Autumn statement 2023: Sector leaders criticise lack of measures for struggling families

Fiona Simpson
Wednesday, November 22, 2023

Sector leaders have criticised the Chancellor of the Exchequer’s decision to reduce National Insurance payments and increase the National Living Wage over measures to support families “at the sharp end of the cost-of-living crisis”.

Jeremy Hunt recommitted to plans including expanded childcare and A-level reforms. Picture: HM Treasury
Jeremy Hunt recommitted to plans including expanded childcare and A-level reforms. Picture: HM Treasury

Laying out his latest budget in the House of Commons, Jeremy Hunt announced a reduction of Employee National Insurance contributions by two percentage points from 12 per cent to 10 per cent for 27 million workers who meet the contribution threshold.

Hunt also revealed a National Living Wage increase for 18- to 25-year-olds – including an expansion of the highest rates to those aged 21.

The National Living Wage will increase from £10.42 to £11.44 in April next year with the age threshold being reduced to 21 for the first time.

Young people aged 18 to 21 will also see a boost with the National Living Wage increasing by £1.11 to £8.60 per hour.

Further measures impacting the most vulnerable families included a 6.7 per cent increase in universal credit and disability benefits in line with September’s inflation rate, rather than October’s lower rate.

Tougher schemes for people searching for work, including the implementation of mandatory work placements for the long-term unemployed with threats to cut benefits if they do not engage within six months, were also announced.

However, sector leaders have criticised a lack of immediate support for families struggling with the cost-of-living crisis.

Paul Carberry, chief executive at Action for Children, said: “The increases to benefits will provide some welcome help for families struggling with rising costs and rents. It is disappointing, though, that the Chancellor has chosen to spend a huge amount of money on a national insurance tax cut, which largely benefits the better off, rather than targeted help for the low income families he himself says are at the sharp end of the cost of living crisis.

“The Chancellor talks about making work pay but our research shows that almost two million children in poverty live in families where their parents face at least one significant barrier to work, such as a disability, being a carer or being a lone parent trying to balance work with looking after a young child.

“The government’s plans to move people into work must address these very real issues in order to provide the help that will make the most difference for parents wanting to work.”

Meanwhile, the early years sector is among those warning that unless the increase is offset by increased investment, employers will struggle to implement the increase.

Purnima Tanuku, chief executive of the National Day Nurseries Association (NDNA), said that the sector will be “disproportionately affected by the wider age range moving into the higher pay bracket” due to a high proportion of younger employees.

“Although this new minimum wage rate will support millions of low-paid workers during a difficult time, it is not going to be painless for employers to implement.

“From April 2024, early education and care providers will be expected to deliver additional funded places for two-year-olds.

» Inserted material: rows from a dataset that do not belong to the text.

Task: estimate the GGA-PBEsol result for Fe2Pt3Ni4 (C2/m).
Answer: volume 12 Å³ per atom

Q: What does SOGGA give for the (110) surface of CrN (I4/m) (15.9 Å film) (remark: doubtful: it includes the strain energy of another functional's geometry)?
A: The surface energy is 1.5 J/m².

Task: estimate the mBEEF result for a neutral Ti vacancy in BaTiN2 (P4/nmm) (32-atom cell).
Answer: net spin moment of the cell 4 μB and largest spin moment on one atom 0.704 μB

Task: estimate the HSE result for Cr substituting for In in InGaZnO4 (R3m) (1 in 4).
Answer: substitution energy -1.4 eV

Q: What does PBEsol+D3(BJ) give for a two-dimensional crystal of rhombohedral SrS2O6 (R3) (1 layer thick) (remark: doubtful: it includes the strain energy of another functional's geometry)?
A: The energy of formation is -1.9 eV per atom.

Q: What does r²SCAN give for rhombohedral MoWO3 (R3c)?
A: The volume is 11 Å³ per atom.

Q: What does optPBE-vdW give for Pb5SSe2Te2 (C2/m) (remark: doubtful: it includes the strain energy of another functional's geometry)?
A: The energy of formation is -0.5 eV per atom.

Task: estimate the DFT-LDA result for C1b MnRhSb.
Answer: net moment 1.0 μB per atom
Experimentally, it has a saturation moment per atom of 1.21 μB (C1_b half-Heusler).

Task: estimate the r2SCAN+SOC result for trigonal Zn2InSb2 (P-3m1).
Answer: theoretical band gap 0.0 eV

Task: estimate the DFT-LDA result for an arsenic atom occupying a mercury lattice site (As_Hg) in beta-HgS (site fraction 1/27) (remark: doubtful: it includes the strain energy of another functional's geometry).
Answer: substitution energy 1.4 eV

Q: What does DFT-LDA give for In substituting for Al in Ni2Cu3Al3 (P-62m) (1 in 9)?
A: The density of states within about 0.4 eV of the Fermi level is 0.293 states/eV per atom.

Task: estimate the GGA-PBEsol result for La2Pd4Al3Si (P-4m2).
Answer: density of states within about 0.4 eV of the Fermi level 0.631 states/eV per atom

Task: estimate the GGA-PBEsol result for a zirconium atom occupying a tantalum lattice site (Zr_Ta) in trirutile Ta2VO6 (site fraction 1/8) (remark: not the ground state).
Answer: substitution energy -2.0 eV

Task: estimate the SCAN+rVV10 result for neutral antisite gallium on the rhodium sublattice (Ga_Rh) (6-fold site) in orthorhombic Rh5GaS8 (F222) (supercell of 28 atoms).
Answer: density of states within about 0.4 eV of the Fermi level 0.398 states/eV per atom

Q: What does PET-OMat-S (machine-learned potential) give for Mn on the Y site (17-fold site) in tetragonal YSi₃ (#139) (1/8 substitution)?
A: The substitution energy is 2.7 eV.

Task: estimate the rVV10 result for monoclinic Bi2Sb2S3Te3 (P2/m) (remark: without LO-TO splitting).
Answer: top optical phonon 227 cm⁻¹

Q: What does r2SCAN+SOC give for the (0 0 1) facet of orthorhombic ZrPtGe (Pnma) (t_film = 11.5 Å)?
A: The theoretical band gap is 0.0 eV.

Q: What does GGA-PBEsol give for the (11-20) facet of rhombohedral MgSc2Au4In (R-3m) (t_film = 4.7 Å)?
A: The density of states within about 0.2 eV of the Fermi level is 0.679 states/eV per atom.

Task: estimate the r²SCAN result for a neutral Se-on-Te antisite (site 1 of 4) in Pb4Sn4Se3Te5 (Cm) (32-atom cell).
Answer: mean outward shift of the defect site's first shell of neighbours -0.082 Å and largest shift of a host atom 0.150 Å

Q: What does DFT-LDA give for the (100) surface of TiGeO4 (I-4m2) (3.7 Å film)?
A: The theoretical band gap is 3.4 eV.

Q: What does DFT-LDA give for monoclinic CaMg5Ga2 (C2/m)?
A: The density of states within about 0.4 eV of the Fermi level is 0.359 states/eV per atom.

Q: What does HSE give for Y3Te2Se (I4/mmm)?
A: The theoretical band gap is 0.0 eV.

Task: estimate the PET-MAD-S 1.6 (machine-learned potential) result for tetragonal La2Os4GaCu3C2 (I4mm).
Answer: bulk modulus 149 GPa

Task: estimate the DFT-LDA result for the (1 0 0) facet of orthorhombic Cd3Zn2S3Se2 (Imm2) (t_film = 4.0 Å).
Answer: theoretical smallest direct gap 1.990 eV

Q: What does GAM give for the (0 1 0) facet of monoclinic In3GaPSb3 (Cm) (t_film = 11.1 Å)?
A: The electron affinity is 3.9 eV.

Q: What does vdW-DF-C09 give for a palladium atom occupying a copper lattice site (Pd_Cu) in chalcopyrite CuAlSe2 (site fraction 1/16) (remark: doubtful: it includes the strain energy of another functional's geometry)?
A: The substitution energy is 1.0 eV.

Q: What does GGA-PBEsol give for monoclinic AlNbO4 (C2/c) (remark: without LO-TO splitting)?
A: The top optical phonon is 776 cm⁻¹.

Task: estimate the N12 result for the (1 0 1) facet of epsilon-Ti2N (P42/mnm) (t_film = 5.1 Å).
Answer: theoretical band gap 0.0 eV

Task: estimate the DFT-LDA result for the (3 1 1) facet of cubic Cu3Ge (Pm-3m) (t_film = 4.4 Å).
Answer: work function 4.8 eV
As measured, Cu3Ge (ε1 (orthorhombic), Pmmn) has a work function of 4.47 eV (film, epitaxial on c-plane sapphire, twinned, average over surface, KPFM).

Q: What does r2SCAN+rVV10 give for a sulfur atom occupying a nitrogen lattice site (S_N) (site 2 of 3) in orthorhombic Zn3MoN4 (Pmn21) (site fraction 1/16)?
A: The net spin moment of the cell is 1 μB and the largest spin moment on one atom is 0.357 μB.

Task: estimate the r²SCAN result for Ag substituting for Cu in CaCu2Si (P63/mmc) (1 in 16).
Answer: lattice constant a 4.081 Å, lattice constant c 9.943 Å, mean distance from the doped site to its 6 nearest neighbours 2.603 Å and change in volume per atom 1.144 %

Q: What does r²SCAN give for the (0 0 1) facet of tetragonal Ni5Cu4 (I4/mmm) (t_film = 3.5 Å) (remark: doubtful)?
A: The work function is 4.8 eV.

Unless the government increases the funding rates for all children to include this hike in minimum wages, the expansion policy will be completely undeliverable.

“The early years sector employs a large percentage of young people, so will be disproportionately affected by the wider age range moving into the higher pay bracket. Nursery employers will also need to boost wages of more qualified and experienced staff to keep those pay differentials in place,” she said.

Hunt also announced plans for a £50m investment over two years to increase the numbers of apprenticeships in areas like engineering, however, made no further new announcements for education or the early years, instead reiterating plans announced in October's Conservative Party Conference for an Advanced British Standard to replace A-levels.

He also reiterated plans put forward in last year’s autumn statement, which are already being rolled out, to expand funded childcare hours to children as young as nine months by 2025.

Critics also highlighted a lack of further investment in the implementation of recommendations accepted by government from the Independent Review of Children’s Social Care.

Cathy Ashley, chief executive of Family Rights Group, said: “There is a lack of ambition and forward thinking throughout this autumn atatement. The Independent Review of Children’s Social Care was clear – failing to invest in children’s social care now, means outcomes for many children and families will remain stubbornly poor and by this time next decade there will be approaching 100,000 children by 2032 at an extra cost of £5bn. 

“To avert this, the review recommended an investment of around £2bn over five years. This represents a fraction of the £13bn of fiscal headroom that the Chancellor had when putting together this autumn statement, and would improve thousands of children and young lives while saving billions for overstretched local councils. Failure to invest is shortsighted in the extreme.” 

In her response to Hunt’s speech, shadow chancellor of the exchequer Rachel Reeves told MPS: “Despite all the promises today and working people are still worse off.”